Rebuilding the Solaris Device Tree

If you ever shift around any bootable drives within a Sun Solaris box, you may find that either the device names (cxtxd0sx) do not follow the disk position within the server, or, the system just fails to boot because it can’t mount the other disk slices.

Let’s assume you are booting off of target 8 (c1t8d0s0), but wish to move that disk to the appropriate slot to make it target 0 (c1t0d0s0). You have changed all references in the /etc/vfstab file to reflect the new disk position, physically moved the drive from the target 8 slot to the target 0 slot, and changed the boot-device variable within the OBP to the appropriate disk. You should now be all set to boot from the disk in target 0, right?

Not quite yet.

Solaris creates a device tree with links to all the disks it knows about, and these don’t get rebuilt upon reboot. If you simply tried to boot the disk now in target 0, it would find the kernel, but fail to mount any of the other filesystems, because these device links are still pointing to the disk slices on target 8.

In order to boot off the drive in the new position, you will have to remove these device links and rebuild them. Here is how we do that:

1. Insert a Solaris 8, 9 or 10 cd into the hosts cdrom

2. From the ok prompt, enter boot cdrom -s

ok> boot cdrom -s

3. fsck the boot disk

# fsck -y /dev/rdsk/c1t0d0s0

Remember that your boot disk may differ than the example above. Since in our example above, we have put the disk into the slot for target 0 (c1t0d0), that is what we are using here.

4. Mount the root slice on /mnt

# mount /dev/dsk/c1t0d0s0 /mnt

Note that your root slice may differ than the above example.

5. Move path_to_inst

# mv /mnt/etc/path_to_inst /mnt/etc/PATH_TO_INST_ORIG

6. Remove all old device links

# rm /mnt/dev/rdsk/c* ; rm /mnt/dev/dsk/c* ; rm /mnt/dev/rmt/* ; rm

7. Rebuild path_to_inst and devices

# devfsadm -r /a -p /mnt/etc/path_to_inst

8. Unmount the root slice and reboot

# umount /mnt ; init 6

You should now be able to boot off your old drive in its new slot.

What The Heck is RAID 10?

Earlier this month, a company came along and asked for a RAID 10 array. Understanding that RAID 10 is a cooler sounding way of saying RAID 1+0, I understood it as a mirror set that is striped across another mirror set. Simple enough… Just concatenate a couple of mirrors, and you’ve got RAID 10.

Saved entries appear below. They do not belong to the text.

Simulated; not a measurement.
{"formula": "Mg3FeO4", "space_group": "Fmmm", "property": "orbital make-up of the electronic states", "method": {"name": "r²SCAN+U (U = 2.5 eV on Fe), with Löwdin's projections of the states", "program": "our DFT code", "known_error": "In our tests on eleven compounds of Cr to Ni, VASP's U, which acts on other orbitals than our DFT code's, gave the d states 1 to 9 points more of the valence edge, in one made the lowest empty state another band's, and moved the d states' centre up by up to 0.4 eV and the anion's p down by up to 0.6 in the five where those were compared, while another choice of orbitals often changes a share by 10 to 60% of itself."}, "notes": ["Our DFT code projects the states on free atoms' orbitals, made orthogonal by Löwdin's method, and our own script averages over energy, so counts and shares are approximate.", "A shell's centre is the mean energy of the middle 80% of its filled states, over all its element's atoms, and its marks are the means around their 10% and 90% points. Its count includes its share of the bonds, so a formally empty shell has one too.", "What a shell has below the lowest energy that is counted, as in the 2s bands of N, O and F, is left out, so its count can be short.", "Energies are from the valence-band top, and states are counted down to −12 eV. A shell may have gaps between its marks, so its centre is a mean and needn't be a level. Weight in a distant band can pull a mark far out, and the centre too.", "The U lowers the filled states of the shell that it acts on and raises the empty ones, so these figures depend on its size.", "The shares of the highest filled and the lowest empty state are means over any states that are degenerate with them. Those within 0.3 eV can differ, since a flatter band nearby can outweigh that state.", "The rest of the states lies in shells that aren't named, such as most elements' outer s, or in no orbital, as between the atoms. At the lowest empty state it is so large that the named shells are a poor description. Most metals' empty p shells aren't projected on, so their neighbours' counts and shares take in part of that weight.", "The remaining notes are on the crystal's structure and ground state.", "In our tests on oxides, the gap in r²SCAN with a U missed measured ones by 0.5 eV on average, and was about as often too wide as too narrow.", "r²SCAN+U can choose the wrong magnetic order, or give one to a crystal that really has none.", "With a U, an order of the d orbitals can distort a crystal far more than it really does."], "caution": "The crystal's structure or ground state is in some doubt; see the notes after the results.", "values": {"filled_shells": {"Fe 3d": {"electrons_per_atom": 6.2, "centre_eV": -3.52, "lower_mark_eV": -6.3, "upper_mark_eV": -0.4}, "O 2p": {"electrons_per_atom": 5.5, "centre_eV": -4.13, "lower_mark_eV": -6.2, "upper_mark_eV": -2.4}}, "shares_within_0.3_eV_of_the_valence_band_top_percent": {"Fe 3d": 86, "O 2p": 12, "the rest": 1}, "shares_within_0.3_eV_of_the_conduction_band_bottom_percent": {"Fe 3d": 91, "O 2p": 5, "the rest": 4}, "shares_of_the_highest_filled_state_percent": {"Fe 3d": 82, "O 2p": 17, "the rest": 1}, "shares_of_the_lowest_empty_state_percent": {"Fe 3d": 11, "O 2p": 1, "the rest": 88}}, "structure": {"cell": {"a": 5.96, "b": 6.007, "c": 8.554}, "sites": [["Mg", "4a", 0, 0, 0], ["Mg", "8f", 0.25, 0.25, 0.25], ["Fe", "4b", 0, 0, 0.5], ["O", "8e", 0.25, 0.25, 0], ["O", "8i", 0, 0, 0.2418]], "relaxed_in": "r²SCAN+U (U = 2.5 eV on Fe)", "starting_structure": "a calculated one from the Alexandria database"}, "ground_state": {"method": "r²SCAN+U", "program": "our DFT code", "energy_above_hull_meV_per_atom": 14, "magnetic_order": "antiferromagnetic"}, "notes_on_the_results": {"notes": ["The remaining notes are on the crystal's structure and ground state.", "The crystal's structure is within 0.1 Å of space group I4/mmm.", "The crystal's relaxation began in space group I4/mmm with 8 atoms in the primitive cell, and didn't keep that symmetry.", "The lowest calculated mixture of competing phases rests on the fitted energy of Fe, with which that metal's compounds are usually off by 0.1 eV for each of its atoms, and seldom by over 0.3. Alloys and other metal-rich compounds of Fe are left out in r²SCAN+U, and one of them might lower the mixture.", "The electrons with a U may settle in several states, and this is the lowest that a search found in this cell."]}, "run_times": {"this_property": ["Our DFT code, r²SCAN+U single point with density of states (16 atoms, 5×5×5 k-mesh, 1,210-point k-mesh for the density of states, spin-polarised): 46 s on 16 vCPUs (Intel Xeon)."]}}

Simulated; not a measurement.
{"formula": "CaMg(AsO4)F", "space_group": "C2/c", "property": "surface energy and band edges", "of": {"face": "(1 1 0)", "termination": "O, with CaAsO at 1.47 Å beneath it as cut"}, "method": {"name": "r²SCAN on a slab, with HSE06 for the band edges that are marked so", "program": "dft", "known_error": "In our tests on ten faces, ionisation energies were on average 0.4 eV off in HSE06 and 0.8 in r²SCAN, and up to 1.1 and 1.7 too low (MgO), and seven faces' affinities 0.3 and 0.4 eV off on average, and up to 0.9 and 1.2; the surface energy is untested."}, "notes": ["The band edges are the crystal's own, and leave out the face's states in the gap.", "The cut isn't flat, but goes round some atoms.", "The cut breaks 15.6 Ca–O (2.42 to 2.45 Å) and 5.2 Mg–O (2.07 Å) bonds per nm², for the two new faces together.", "The slab is bare and stoichiometric. A learned potential (PET-OMat) chose its cut and starting positions, from which r²SCAN relaxed it, with its middle held. A reconstruction may have been missed.", "The remaining notes are on the crystal's structure and ground state.", "The gap in r²SCAN is typically 20 to 30% too narrow, by our tests."], "caution": "Some of these results are doubtful; see the notes after them.", "structure": {"cell": {"a": 6.698, "b": 8.944, "c": 7.066, "beta": 113.42}, "sites": [["Ca", "4e", 0, 0.3322, 0.25], ["Mg", "4a", 0, 0, 0], ["As", "4e", 0, 0.6787, 0.25], ["O", "8f", 0.1133, 0.2151, 0.6203], ["O", "8f", 0.179, 0.438, 0.9231], ["F", "4e", 0, 0.0818, 0.25]], "relaxed_in": "r²SCAN", "starting_structure": "a measured one from the Crystallography Open Database", "slab": {"atoms": 64, "thickness_A": 20.3, "surface_cell": {"a": 5.59, "b": 7.07, "gamma": 103.8}}}, "values": {"surface_energy_J_per_m2": 1.08, "ionisation_energy_eV": 7.8, "electron_affinity_eV": 2.69, "ionisation_energy_hse06_eV": 8.65, "electron_affinity_hse06_eV": 2.33, "gap_at_face_eV": 4.06, "filled_surface_states_above_valence_top_eV": 1.05, "tensile_surface_stress_averaged_over_directions_N_per_m": 1.9, "outer_atoms_move_out_from_slab_middle_A": {"O": -0.58}}, "ground_state": {"method": "r²SCAN", "program": "dft", "energy_above_hull_meV_per_atom": 0, "magnetic_order": "none"}, "notes_on_the_results": {"notes": ["Relaxing moves O atoms by up to 1.0 Å, so the values are of a face that has rearranged, and may no longer end as it was cut.", "The surface stress isn't converged with thickness: a thinner slab gives 1.6 N/m."]}, "run_times": {"this_property": ["The learned potential PET-OMat, first guess at the structure, which DFT may not use (16 atoms): 9 s on 4 vCPUs (Intel Xeon).", "The learned potential PET-OMat, screening and relaxations of candidate slabs, 3 runs (at most 128 atoms): from 4.1 min (1 face) to 11 min (14 faces) on 16 vCPUs, summing to 19 min.", "r²SCAN relaxation in a fixed cell, 6 runs (cell with vacuum): from 33 s (48 atoms, 9 k-points, 6 steps) to 77 s (80 atoms, 9 k-points, 6 steps) on 16 vCPUs (AMD EPYC), summing to 4.4 min.", "r²SCAN single point, 10 runs (cell with vacuum): from 14 s (48 atoms, 6 k-points) to 50 s (80 atoms, 12 k-points) on 16 vCPUs (AMD EPYC), summing to 4.6 min.", "r²SCAN single point, 3 runs (16 atoms): from 12 s to 14 s (both of those: 60 k-points) on 4 vCPUs (AMD EPYC), summing to 40 s.", "r²SCAN single point with band energies, 3 runs (cell with vacuum): from 58 s (64 atoms, 12 k-points, bands at 29 k-points) to 2.7 min (80 atoms, 12 k-points, bands at 29 k-points) on 16 vCPUs (AMD EPYC), summing to 5.6 min.", "r²SCAN single point with band energies, 2 runs (16 atoms, bands at 1 k-point): 8 s (30 k-points) and 10 s (45 k-points) on 4 vCPUs (AMD EPYC).", "HSE06 single point (16 atoms, 30 k-points): 14 s on 16 vCPUs (AMD EPYC).", "HSE06 single point, 3 runs (cell with vacuum): from 12 min (48 atoms, 6 k-points) to 90 min (64 atoms, 4 k-points) on 16 vCPUs (AMD EPYC), summing to 2.0 h.", "Together these used 40 vCPU-hours.", "These runs were for 3 cuts of its faces together."]}}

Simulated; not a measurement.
{"formula": "Ca2Zr3O8", "space_group": "C2/m", "property": "point defect", "of": {"defect": "Ca on Zr's site", "site": ["Zr", "2a", 0, 0, 0]}, "method": {"name": "DD-RSH-CAM supercell at one k-point, with the atoms held where r²SCAN left them after a search in PBEsol, and corrected for its size", "program": "VASP 6.6.1, with our DFT code for the band gap and the permittivities, and pydefect 0.10.1 for the correction"}, "notes": ["VASP then ran DD-RSH-CAM on four of the defect's structures and on the perfect cell, with the atoms held. Those are the states that were stable in r²SCAN or might become so, and the hybrid hasn't tested any other charge. The valence-band top is the perfect cell's highest level, moved by r²SCAN's step from its k-point to the true top, and the gap of 7.0 eV is DD-RSH-CAM's by our DFT code. DD-RSH-CAM's share of exact exchange falls from 100% at short range to 27% at long range, which is the inverse of the crystal's electronic permittivity, and is half way between at 0.3 Å. Where a band edge is made of d levels whose shell isn't full, DD-RSH-CAM's gap can be far too wide: by 1 to 3 eV in the monoxides from MnO to NiO (Liu et al., 2020, J. Phys.: Condens. Matter 32, 015502). In our tests it is 0.7 eV too wide in TiO₂, whose shell is empty, and in LiCoO₂, whose cobalt has no moment, it is 6.5 eV where HSE06 gives 4.2.", "This Ca has no valence electron left to give once the defect's charge is −2, so at 0 the further holes are on the host's atoms. Only the nearest neighbours are listed, so longer bonds may be left out.", "The remaining notes are on the crystal's structure and ground state.", "The gap in r²SCAN is typically 20 to 30% too narrow, by our tests."], "caution": "Some of these results are doubtful; see the notes after them.", "values": {"host_band_gap_eV": 7.02, "stable_charges": [0, -2], "transition_levels": [{"charges": "0/-2", "above_valence_band_eV": 2.49, "below_conduction_band_eV": 4.53}]}, "structure": {"cell": {"a": 11.301, "b": 6.514, "c": 5.422, "beta": 111.2}, "sites": [["Ca", "4i", 0.2799, 0, 0.849], ["Zr", "2a", 0, 0, 0], ["Zr", "4h", 0, 0.2639, 0.5], ["O", "4i", 0.1017, 0, 0.4138], ["O", "4i", 0.3968, 0, 0.5687], ["O", "8j", 0.1109, 0.2185, 0.8974]], "relaxed_in": "r²SCAN", "starting_structure": "a calculated one from the Open Quantum Materials Database"}, "ground_state": {"method": "r²SCAN", "program": "our DFT code", "energy_above_hull_meV_per_atom": 59, "magnetic_order": "none"}, "notes_on_the_results": {"notes": ["Charges from +2 to −2 were calculated, in a supercell of 65 atoms whose images lie 9.7 Å apart. There, at one mean-value k-point, away from Γ, VASP relaxed 15 defect structures with PBEsol, and then, with r²SCAN, the best at each charge that the defect held. A relaxation stops, often at its first step in the second functional, once it is predicted to gain under 4 meV more in the first or 8 meV in the second, and that gain is counted. One that runs out of steps may have up to 50 meV left. The size correction (after Kumagai and Oba) uses a static permittivity of 10.7 to 19.2 by axis. Of two sites it is on the one that is lowest at a charge of −2, by 0.06 eV in PBEsol. Its other charges were started only there, and on another site its levels may differ.", "As the Fermi level rises through the gap, the defect's charge goes from 0 to −2. (0/−2) lies 2.49 eV above the valence-band top and 4.53 eV below the conduction-band bottom. It takes more than one electron at once (negative U), and there the charge −1 lies 0.14 eV higher. No positive state was found to be stable in the gap.", "Counting from the valence-band top, the study from r²SCAN's energies, in HSE06's gap of 5.4 eV, has (0/−1) unsettled at 0.98 eV; (−1/−2) at 1.39 eV. That puts (−1/−2) 4.00 eV below HSE06's conduction-band bottom. That study's energy at a charge of −1 isn't plain r²SCAN's, whose self-interaction tends to spread a carrier. The trapped hole's energy is taken from its orbital, as calculated in the same structure without that carrier.", "At a charge of −2, it has 6 O at 2.29 Å, where Zr had 6 O at 2.11 Å. At a charge of 0, it has 6 O at 2.18 to 2.40 Å, where Zr had 6 O at 2.11 Å, and lies 0.5 Å off the site, and 2 O atoms have moved 0.7 Å off their sites, and two O have formed a bond of 1.51 Å.", "At a charge of 0, DD-RSH-CAM leaves a force of 0.9 eV/Å, net of any in the perfect cell, on an atom, so that state might gain up to some tenths of an eV by relaxing. With self-interaction taken out, the study in r²SCAN traps a hole 1.39 eV from the valence-band top, at a charge of −1. Methods can differ by half an eV or more on such a carrier, even on one structure.", "The remaining notes are on the crystal's structure and ground state.", "Learned potentials relaxed some other structures of this formula and put them higher, and DFT didn't calculate them, so one may still be lower."], "on_the_method": {"known_error": "This sort of defect wasn't checked systematically, but donors' levels deeper than 0.1 eV were 0.4 eV from measured ones on average, and anion vacancies' 0.2 eV."}}, "run_times": {"this_property": ["Our DFT code, r²SCAN DFPT permittivity and Born charges with their ground state (13 atoms, 60 k-points, further k-points of its own for the field's response): 19 s on 4 vCPUs (AMD EPYC 9R45).", "Our DFT code, RPA@r²SCAN dielectric matrix at one q-point with its ground state (13 atoms, 4 k-points, 776 empty bands, 150 eV screening cutoff): 12 s on 16 vCPUs (AMD EPYC).", "Our DFT code, DD-RSH-CAM single point (13 atoms, 30 k-points): 22 s on 16 vCPUs (AMD EPYC).", "Our DFT code, DD-RSH-CAM's screened stand-in single point with band energies (13 atoms, 30 k-points, bands at 6 k-points): 47 s on 16 vCPUs (Intel Xeon).", "Our DFT code, r²SCAN single point (13 atoms, 60 k-points): 6 s on 4 vCPUs (Intel Xeon Platinum 8488C).", "Our DFT code, HSE06 single point with band energies (13 atoms, 30 k-points, bands at 6 k-points): 40 s on 16 vCPUs (AMD EPYC).", "Our DFT code, r²SCAN single point with band energies (13 atoms, 135 k-points, bands at 4 k-points): 13 s on 4 vCPUs (Intel Xeon 6975P-C).", "Our DFT code, r²SCAN DFPT Γ-point phonons, permittivity and Born charges with their ground state (13 atoms, 60 k-points, further k-points of its own for the field's response): 16 s on 16 vCPUs (AMD EPYC).", "pydefect, finite-size charge corrections, 24 runs: 2 to 4 s each on 4 vCPUs, summing to 58 s.", "Its runs, timed or not, include those on the perfect crystal, and the semilocal search for the defect's structures."]}}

Indeed, RAID 10 is simply one or more RAID 1 arrays (mirrored sets) striped together (RAID 0).

RAID 1 creates an exact copy (or mirror) of all of data on two or more disks, while RAID 0 splits data evenly across two or more disks with no parity information for redundancy. By combining the two into a RAID 10 array, you are able to take advantage of the faster write speed offered by RAID 0, while protecting your data against drive failures with mirroring.

This method of RAID is pretty costly, but useful if you find yourself in a situation where you need a lot of throughput combined with a lot of data protection.

Solaris X86 Compatible RAID Controller

Every time I have to spec a solution using Solaris, I always have to answer a bunch of questions in meetings about why Sun is so costly compared to Dell servers. Usually the reason for the higher price is not the servers (especially with X86 sun), but rather the storage. Since Sun does not offer a system with a RAID card, you always have to purchase a high-end disk enclosure that is capable of performing the RAID functions unless you want the performance degradation that comes with software RAID.

The good news is that there is finally a really nice PCI RAID card that works with Solaris! The bad news is that it only works with X86 Solaris, and Sun only goes so far as to say that it is”reported to work“.

Anyhow, no matter. Here is the deal:

According to Sun Big Admin, the Mylex Accelaraid 150 is reported to work with Solaris 9 04/04 to Solaris 10 03/05 (read Solaris 9 and 10 X86). The firmware and bios on the card needs to be: BIOS Version 4.10-50; Firmware 4.08-37.

Pity that there still does not seem to be a RAID controller that works with SPARC hardware. If someone would come up with that, it would make my life as a Solaris administrator a whole lot easier.